Their only hope is to convince a prosecutor to be reasonable to look for evidence of someone with a child porn problem, not just someone with a few random images on a pregnable hard drive.
"The minute you get these images before the jury, their ability to think about anything else is gone," says Fischbach, who has consulted on numerous cases. (He was not involved with either side on the Bandy case.) "At that point, somebody's responsible. Somebody's got to pay. The problem is, in that process, lives get ruined."
That very nearly was Matt Bandy.
He spent months wearing an ankle bracelet. He dropped out of high school because of the stress of trying to hide it from his classmates and the stress of facing life in prison. His parents, who believed in his innocence from the beginning and never wavered, spent $250,000 on attorneys and experts.
Mindful of the fact that a jury trial could easily net 90 years in prison, Matt agreed in October to plead to lesser felonies: three counts of showing a Playboy around at school, when he was 16.
And he agreed to be registered as a sex offender despite the fact thatthe report from the county's probation department decreed that Matt "doesnot fit the criteria for sex offender status" and recommended against it.
"I had to be in by 9 p.m.," says Matt.

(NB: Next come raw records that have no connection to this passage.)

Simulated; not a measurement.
{"formula": "Ba2Mg6Al3", "space_group": "P-62m", "property": "orbital make-up of the electronic states", "method": {"name": "r²SCAN, with Löwdin's projections of the states", "program": "our DFT code", "known_error": "In our tests on 61 crystals, our DFT code and VASP agreed within 0.05 eV on a centre and 1 point on a share nine times in ten, but another choice of orbitals often changes a share by 10 to 60% of itself, and typically moves a centre by 0.1 eV, or by 0.3 for an early metal's d and 0.7 for a metal's p."}, "notes": ["Our DFT code projects the states on free atoms' orbitals, made orthogonal by Löwdin's method, and our own script averages over energy, so counts and shares are approximate.", "A shell's centre is the mean energy of the middle 80% of its filled states, over all its element's atoms, and its marks are the means around their 10% and 90% points. Its count includes its share of the bonds, so a formally empty shell has one too.", "Energies are from the Fermi level, and states are counted down to −17 eV. A shell may have gaps between its marks, so its centre is a mean and needn't be a level. Weight in a distant band can pull a mark far out, and the centre too.", "Densities of states are of both spins, and are converged to about 5%, except beside narrow peaks and in dips. Those at the Fermi level are averaged over about 0.1 eV, so beside a steep edge they take in its tail.", "The rest of the states lies in shells that aren't named, such as most elements' outer s, or in no orbital, as between the atoms. Most metals' empty p shells aren't projected on, so their neighbours' counts and shares take in part of that weight.", "The empty d shell of Ba is projected on for the shares, and not for the counts.", "The d shell of Ba is wide enough to take in part of the neighbours' states, so its weight at the Fermi level can be too high.", "These states are calculated without spin–orbit coupling, which would split Ba 5p."], "values": {"filled_shells": {"Ba 5p": {"electrons_per_atom": 6.0, "centre_eV": -13.64, "lower_mark_eV": -13.7, "upper_mark_eV": -13.6}, "Al 3p": {"electrons_per_atom": 3.5, "centre_eV": -1.29, "lower_mark_eV": -3.3, "upper_mark_eV": -0.2}}, "states_at_the_fermi_level_per_eV_per_atom": 0.67, "mean_states_per_eV_per_atom_in_ranges_from_the_fermi_level": {"−1.5 to 0 eV": 0.61, "−0.3 to 0 eV": 0.68, "0 to 0.3 eV": 0.57, "0 to 1.5 eV": 0.37}, "shares_at_the_fermi_level_percent": {"Al 3p": 50, "Ba 5d": 23, "the rest": 26}, "states_at_the_fermi_level_per_eV_per_atom_of_its_element": {"Ba 5d": 0.86, "Al 3p": 1.24}}, "structure": {"cell": {"a": 8.775, "c": 4.778}, "sites": [["Ba", "2c", "1/3", "2/3", 0], ["Mg", "3f", 0.2015, 0, 0], ["Mg", "3g", 0.715, 0, 0.5], ["Al", "3g", 0.3708, 0, 0.5]], "relaxed_in": "r²SCAN", "starting_structure": "a calculated one from the Alexandria database"}, "ground_state": {"method": "r²SCAN", "program": "our DFT code", "energy_above_hull_meV_per_atom": 99, "magnetic_order": "none"}, "notes_on_the_results": {"notes": ["Within 1.5 eV of the Fermi level the density of states, per eV and atom and averaged over about 0.1 eV, is highest (0.93) at −0.50 eV. It stays above half of that from −0.93 to +0.28 eV. Within 1.5 eV of the Fermi level it is lowest (0.23) at +1.40 eV."]}, "run_times": {"this_property": ["Our DFT code, r²SCAN single point with density of states, 2 runs (11 atoms, 200 k-points, 1,134-point k-mesh for the density of states): 26 to 36 s each on 16 vCPUs.", "Of these, the runs added for the analysis of the shells (methods run: r²SCAN) used 6.9 vCPU-minutes.", "Of these, the runs added for the analysis of the Fermi level (methods run: r²SCAN) used 9.6 vCPU-minutes.", "A calculation may also rest on runs that weren't added for it."]}}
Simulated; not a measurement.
{"formula": "RhPd4In5", "space_group": "P4/mmm", "property": "electric field gradients and quadrupole couplings", "method": {"name": "r²SCAN", "program": "dft", "known_error": "In our tests on 74 crystals, none a known magnet or with a U, 83 quadrupole couplings lay typically 10% from the measured ones, but small ones can be far off, and in four salts with nearly degenerate d orbitals Fe's Mössbauer splittings were mostly 1.6 to 3 times too large."}, "notes": ["Spin–orbit coupling is left out, which can move the gradients at and beside In. In our tests it moved some heavy elements' by next to nothing, and Bi's in Bi₂Se₃ by over half.", "The gradients are those of the magnetic state, whose order, uneven filling of the orbitals or slight distortion can give a site a gradient or an asymmetry that the structure's symmetry forbids. An NQR line leaves out the hyperfine field of that order, which would split it."], "caution": "Some of these results are doubtful; see the notes after them.", "values": {"sites": null}, "structure": {"cell": {"a": 3.225, "c": 16.567}, "sites": [["Rh", "1a", 0, 0, 0], ["Pd", "2g", 0, 0, 0.1972], ["Pd", "2g", 0, 0, 0.3997], ["In", "1d", 0.5, 0.5, 0.5], ["In", "2h", 0.5, 0.5, 0.0972], ["In", "2h", 0.5, 0.5, 0.2986]], "relaxed_in": "r²SCAN", "starting_structure": "a calculated one from the Alexandria database"}, "ground_state": {"method": "r²SCAN", "program": "dft", "energy_above_hull_meV_per_atom": 13, "magnetic_order": "ferromagnetic", "kind_of_order_is_decided_in_this_method": false}, "notes_on_the_results": {"notes": ["The gradients are for atoms at rest. Vzz is the tensor's principal value of largest size, in 10²¹ V/m², and η its asymmetry. C_Q is the size of eQVzz/h, for ¹¹⁵In, which has spin 9/2 and Q = +772 mb (Stone, IAEA, INDC(NDS)-0833, 2021). A site's number counts its element's sites in the structure's order. None is given as a value, since a gradient at In didn't settle.", "At In1, Vzz = +0.40 along c and η = 0, so ¹¹⁵In has C_Q = 7.40 MHz and its highest NQR line at 1.23 MHz. A coarser mesh of k-points changes it by 23%.", "The gradient at In2 didn't settle, since its Vzz of about +0.22 changes by 0.10 on a coarser mesh of k-points.", "At In3, Vzz = −1.03 along c and η = 0, so ¹¹⁵In has C_Q = 19.2 MHz and its highest NQR line at 3.20 MHz.", "By Löwdin's projections, In1's p orbital along the axis of Vzz holds 0.72 electrons, and the two across it 0.72 each on average; In3's p orbital along the axis of Vzz holds 0.73 electrons, and the two across it 0.72 each on average. These counts move charge from anions to cations, so they compare only between sites with like neighbours, and to about 0.03 electron. In our tests an imbalance of under 0.2 electron followed the gradient poorly.", "Vzz at other sites: Rh +0.21, Pd1 +0.25, Pd2 +1.19.", "At another element's site that isn't called unsure, a coarser mesh of k-points may change the gradient by up to a quarter, or by 0.04 × 10²¹ V/m² where it is small.", "The remaining notes are on the crystal's structure and ground state.", "The magnetic order is undecided, since the lowest states are too close to rank with confidence. DFT often gives a metal weak moments that the real one lacks, so this one's may not be real."]}, "run_times": {"this_property": ["r²SCAN single point with electric field gradients, 2 runs (10 atoms, spin-polarised): 44 s (1,176 k-points) and 70 s (2,352 k-points) on 16 vCPUs (AMD EPYC).", "r²SCAN single point (10 atoms, 484 k-points, spin-polarised): 83 s on 4 vCPUs (AMD EPYC).", "Together these used 36 vCPU-minutes."]}}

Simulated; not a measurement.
{"material": "P4/mmm MnAl(001) on I4/mmm La₂BiO₂(101)", "family": "joints between two conductors", "design": {"substrate": "La2BiO2", "film": "MnAl", "fit": 1}, "method": "Our DFT code. r²SCAN+rVV10 with PAW at 480 eV and a dipole correction, on two stoichiometric slabs that meet at one interface, in vacuum. Each slab is about 12 Å thick. The learned potential PET-MAD, with D3, thins the strained film, relaxes each slab's far face, and searches the placings of a few stored endings. It moves a magnetic metal, and some other magnets, only as a whole, and those thin as a usual metal does. For up to three pairs of endings, DFT then relaxes up to 6 Å on each side of the interface, with the rest of the film rigid, and the same atoms of each slab alone. The values are those of the pair with the highest work of separation less the cost of its two cuts, which is the potential's less what the bare slabs gain in DFT. The crystals were relaxed once beforehand in VASP's r²SCAN+rVV10, and PET-MAD ranked their faces.", "check_against_measurements": {"summary": "The works were compared with published values for 30 pairs. The 6 pairs of solid elements, whose values rest on estimated surface energies, were 0.27 J/m² off (root mean square), but the 24 of a metal on a carbide, nitride or boride, mostly measured as liquid drops and then raised by 28% (the median by which the solid metals' calculated surface energies exceed their liquids' measured surface tensions), were 1.3 J/m² too high on average, and their differences hardly beat predicting none (1.15 against 1.26 J/m²). The work functions of 41 faces, nearly all of elements, were 0.31 eV off, and 0.11 eV too low on average. Works between other compounds, and the distance, are unchecked. About a fifth of the library was added after this comparison: most of its magnets, ordered alloys and semimetals, every crystal of over 24 atoms, and those with Pr, Nd or a noble gas.", "properties": {"work of separation": {"bar": "missed, with an error in a change of 1.18 J/m², against a bar of 0.45 and 1.44 for predicting no change", "least_change_taken_as_resolved": "1.45 J/m²"}, "contact potential": {"bar": "missed, with an error in a change of 0.41 eV, against a bar of 0.30 and 0.82 for predicting no change", "least_change_taken_as_resolved": "0.45 eV"}}}, "no_result": "The electrons did not reach self-consistency.", "run_times": ["structure search with the learned potential PET-MAD and D3 (141 atoms): 166 s on 16 vCPUs (AMD EPYC).", "r²SCAN+rVV10 relaxation of a slab in our DFT code, with no result, 2 runs: 14,172 to 24,174 s each on 16 vCPUs (Intel Xeon).", "r²SCAN+rVV10 relaxation of a slab in our DFT code, 5 runs (45 to 141 atoms): 23 to 1,710 s each on 16 vCPUs (AMD EPYC, Intel Xeon).", "r²SCAN+rVV10 single point of a slab in our DFT code, 4 runs (45 to 96 atoms): 70 to 98 s each on 16 vCPUs (Intel Xeon).", "r²SCAN+rVV10 single point of a slab in our DFT code (141 atoms): 334 s on 60 vCPUs (AMD EPYC)."]}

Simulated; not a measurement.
{"formula": "SrCa2SnS4", "space_group": "P2/m", "property": "Mössbauer parameters", "of": {"nucleus": "119Sn"}, "method": {"name": "r²SCAN+rVV10", "program": "dft", "known_error": "In our tests its isomer shifts missed 27 measured ones by 0.12 mm/s on average, and its splittings were typically a quarter off, and too large for tin(II)."}, "notes": ["The parameters are for atoms at rest. Velocities are for the γ ray of 23.87 keV. The splitting has the sign of eQVzz, for the excited level's tabulated quadrupole moment Q of −132 mb (Stone, IAEA, INDC(NDS)-0833, 2021).", "The isomer shift is against CaSnO₃ or SnO₂, from the density at the nucleus by a straight line that is fitted to the measured shifts of 27 sites. How well it ranks similar crystals hasn't been tested.", "Spin–orbit coupling is left out, which can move the gradients at and beside Sn. In our tests it moved some heavy elements' by next to nothing, and Bi's in Bi₂Se₃ by over half.", "Where the asymmetry is near 1, the signs and Vzz's axis say little.", "The remaining notes are on the crystal's structure and ground state.", "The gap in r²SCAN+rVV10 is typically 20 to 30% too narrow, by our tests."], "values": {"sites": {"Sn": {"isomer_shift_mm_per_s": 4.1, "quadrupole_splitting_mm_per_s": 0.03, "Vzz_1e21_V_per_m2": -0.31, "asymmetry": 0.89, "Vzz_axis": "at 20° to its shortest bond (to S)"}}}, "structure": {"cell": {"a": 7.083, "b": 4.096, "c": 7.151, "beta": 109.34}, "sites": [["Sr", "1a", 0, 0, 0], ["Ca", "1f", 0, 0.5, 0.5], ["Ca", "1g", 0.5, 0, 0.5], ["Sn", "1e", 0.5, 0.5, 0], ["S", "2m", 0.2481, 0, 0.7381], ["S", "2n", 0.2561, 0.5, 0.2628]], "relaxed_in": "r²SCAN+rVV10", "starting_structure": "a calculated one from the Alexandria database"}, "ground_state": {"method": "r²SCAN+rVV10", "program": "dft", "energy_above_hull_meV_per_atom": 55, "magnetic_order": "none"}, "notes_on_the_results": {"notes": ["By Löwdin's projections, Sn's valence shell holds 1.90 s and 1.53 p electrons, of which the p orbital along the axis of Vzz holds 0.51 electrons, and the two across it 0.51 each on average. These counts move charge from anions to cations, so they compare only between sites with like neighbours, and to about 0.03 electron. In our tests an imbalance of under 0.2 electron followed the gradient poorly. In a few test crystals an s electron was worth about +3.6 mm/s of shift, and a p electron −0.4."]}, "run_times": {"this_property": ["r²SCAN+rVV10 single point with electric field gradients (8 atoms, 224 k-points): 15 s on 4 vCPUs (AMD EPYC).", "r²SCAN+rVV10 single point (8 atoms, 224 k-points): 23 s on 4 vCPUs (AMD EPYC).", "Together these used 2.5 vCPU-minutes."]}}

A tall, gawky kid who'd like to be the next Steven Spielberg, his quiet manner masks a dry wit.
"I couldn't have anything depicting a woman in a sexual manner basically, I couldn't even have a Sports Illustrated with a cheerleader in it. I couldn't be around children. If I wanted to date anyone, I had to inform her on the first date what I'd done and take her to meet my probation officer."
Matt's probation officer, his mother says, insisted that if he wanted to accompany his family to church, he needed a signed letter from their priest, saying it was okay.
If a kid sat down next to him in the pew, Matt had to move.
"Have you ever had one of those dreams where nothing was making sense?" asks Jeanne Bandy, shaking her head. "This was literally a nightmare."
It was only Maricopa County Superior Court Judge Arthur T. Anderson who served as a voice of reason. In Matt's sentencing hearing on November 22, Assistant County Prosecutor Daniel Strange argued that the prosecution was being "generous" and stressed the presence of child porn on the Bandys' computer.
"I believe it's appropriate to monitor this young man's development and make sure that in the future there are no such pictures, pornography, adult or child, in his possession," Strange said.
"Okay," Judge Anderson replied, according to the transcripts.
"And I'll just note for the record," the judge continued, "as you were negotiating the plea agreement here, the reason why this agreement took place is because you couldn't prove the things you just alleged now, or else we wouldn't be here."